I'm using git for my workflow and I have a remote testing server. What would be the best way to do this.

Currently I make my changes on my workstation and I commit changes and then push to server. But this would quickly lead to many small commits. I want to avoid setting up testing server on my workstation.

And rebasing commits is not okay cause I push to a bare repository (which then has a hook that pulls that to a working directory that is the testing server) that is accessible by others.

Thanks

A: 

Why can't you make small commits on a development branch, then squash them into a single commit that gets merged back to the main branch which gets pushed to the server? I'm frequently using private development branches.

bluebrother
+2  A: 

I think that the real problem here is that you want to "avoid setting up testing server on [your] workstation."

A key philosophy in QAM is that every host can be as much like the production system as possible, so that we minimize the amount of work to be done to move from development to testing to production.

Deployment is not a trivial process, and the more your developers have to deal with it, the easier it will be to get the application (and the inevitable updates thereof) rolled out.

So you really should be thinking, "how closely can I replicate the production environment on my development machine?"

Curt Sampson
+1  A: 

There's nothing wrong with small commits. In fact, they're preferable as they're easier to review than a big blob patch. They better show your thought process and allow the work to be reviewed in small chunks. And a reviewer can always turn a lot of small commits into one big one, but the reverse cannot be done. This assumes your commits are in the form of logical chunks.

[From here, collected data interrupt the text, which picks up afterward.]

Output of a DFT surrogate for possibly hypothetical materials.

ML-DFT-r2SCAN predicts that tetragonal ZrTaGe2Sb2 (P4mm) has a plasma frequency of 3.32 eV.

ML-DFT-r2SCAN predicts that orthorhombic Ca2OI2 (Ibam) has an electronic permittivity by r2SCAN of 3.82.

ML-DFT-r2SCAN predicts that a tetragonal Hf2MgSi2(211) slab (P4/mbm) has an adsorption energy of F by r2SCAN of -2.83 eV.

ML-r2SCAN with HSE06's shift predicts that a-Ge26Sb18Se56 (remark: a learned potential made the glass; this method failed a lab check) has a predicted Tauc gap of 1.17 eV.

an ML model of a dielectric-dependent hybrid + SOC predicts that the interface of β-Al0.5In0.25Ga1.25O3 with β-AlIn0.5Ga0.5O3, coherently strained to (010)-oriented β-Al0.75In0.25GaO3 (remark: this method failed a lab check) has a hole barrier from the first layer into the second of 0.14 eV.

ML-r2SCAN+rVV10 gives Mg (0001) on B-terminated AlB2 (0001) (remark: this method failed a lab check) a work of separation of 2.74 J/m².

ML-DFT-r2SCAN gives the (311) surface of MgIr2 (Fd-3m) a surface energy of 1.96 J/m2.

ML-r2SCAN with HSE06 band edges gives a Co atom occupying a Be lattice site (Co_Be) in hexagonal BeO (P63mc) (remark: further charges may be stable) a transition level above valence band (0/-1) of 6.49 eV.

ML-r2SCAN+rVV10 predicts that Os (0001) on NiGe (011) (remark: this method failed a lab check) has a work of separation of 3.24 J/m².

ML-DFT-r2SCAN predicts that monoclinic Ba3Si2As4 (C2/c) has a shear modulus of 24.2 GPa.

ML-DFT-r2SCAN gives a neutral O vacancy in Pd3Sn2O10 (Cmm2) (O-rich) a defect formation energy of 1.91 eV.

ML-DFT-r2SCAN predicts that monoclinic Si2Co2GaAl3 (C2/m) has an energy of formation of -0.28 eV/atom.

ML-DFT-r2SCAN gives the Na impurity in Ag at T = 650 K a free energy of segregation to grain boundaries of -0.25 eV.

ML-r2SCAN+rVV10 predicts that Ni (111) on C49-type TiSi2 (111) (remark: this method failed a lab check) has a work of separation of 3.94 J/m².

ML-HSE06 + SOC gives Hg0.0625Mg0.9375S/Cd0.125Mg0.875S on GaAs(001) (remark: this method failed a lab check) a hole barrier from the first layer into the second of 0.08 eV.

ML-r2SCAN+rVV10 predicts that HgCd2Se3 (Cc) has a mean lattice thermal conductivity with one isotope of each element at 300 K by the Boltzmann equation in r2SCAN of 0.72 W/(m K).

ML-HSE06+D3 gives rhombohedral Mg2ZrCd2Te5Se4 (R3m) an electronic permittivity of 9.0.

ML-DFT-r2SCAN predicts that orthorhombic Sn3Ni4Si4 (Immm) has an energy of formation of -0.15 eV/atom.

an ML model of a learned potential predicts that amorphous As37Te63 has a density of 5.49 g/cm³.

ML-DFT-r2SCAN predicts that amorphous 89.5SnO2·5.3Ga2O3·5.3ZrO2 (remark: a learned potential made the glass) has a static dielectric constant of 14.7.

ML-DFT-HSE06 gives orthorhombic BiSeBr (Pnma) an electronic permittivity of 8.1.

ML-r2SCAN+rVV10 gives Al3Sc (111) on diamond-type C (110) (remark: this method failed a lab check) a work of separation of 4.09 J/m².

ML-DFT-r2SCAN predicts that monoclinic Cs2Y2PaS6 (Pc) has a predicted band gap of 0.59 eV.

ML-r2SCAN+rVV10 gives amorphous As13Ge9Te78 (remark: a learned potential made the glass) a Young's modulus of 19.1 GPa.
Estimates, from a fitted model

# ML-estimated band-gap energy [electron-volts]
Cd6.96Zn0.04B3O9F5, 3.99
AgInTe1.8Se0.2, 0.93
cubic Al0.6Ga0.4Sb (F-43m), 1.31
LiGa0.52In0.48Te2 (I-42d), 1.86
Cu12Ge17(B4O29)2, 3.49
Ta0.5Hf0.5As0.43O1.57, 1.17
Al0.56Ga0.44P, 2.39
Dy2CdTe4, 1.13
Tl6Se0.9Te0.1I4, 1.83
hexagonal GdCdS3 (P6_3cm), 2.26
RbZn6SbSe2S6, 2.31
K0.2Rb0.8YS2, 3.95
RbMo0.6Sb2.4I7, 1.26
Tl2TeSe3, 1.13
CuBiSBr2, 1.13
AgAl0.96Y0.04Te2, 2.23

But since you're not testing until after you push I'd guess that your commits are more of the form of "oops, I broke something last commit". Those are no good and will hinder review. Ideally they should be --amended to the previous commit.

Code, commit, then test hinders TDD. What you want to do is start from a known good state, code, run the tests, see a failure and then know it was caused by something in your very small and easy to debug diff.

It also means you're pushing broken changes into master which will screw everyone else on the team up.

So yes, you need a test environment on your dev machine. Something which runs at the push of a button and completes quickly (we're talking minutes, tops). Should the full suite prove too slow or cumbersome you can run just part of the suite, perhaps the part you feel is most relevant to your change, and then let the test server run the full suite after you push. This is a good compromise between test efficiency and thoroughness.

If for some reason you can't get a test environment running on your dev machine, you can work in your own branch and push that to test. Then if it doesn't work you can --amend your fix. Once you're done with your feature you can merge your changes into master. This both eliminates "oops, I broke it" commits and keeps you from breaking master for everyone else while still making small, easy to review commits.

What you should be using your testing server for is to run the tests in as close a simulation of production as possible, developer machines are often heterogeneous and that's healthy, and to automate running the tests in case someone gets sloppy.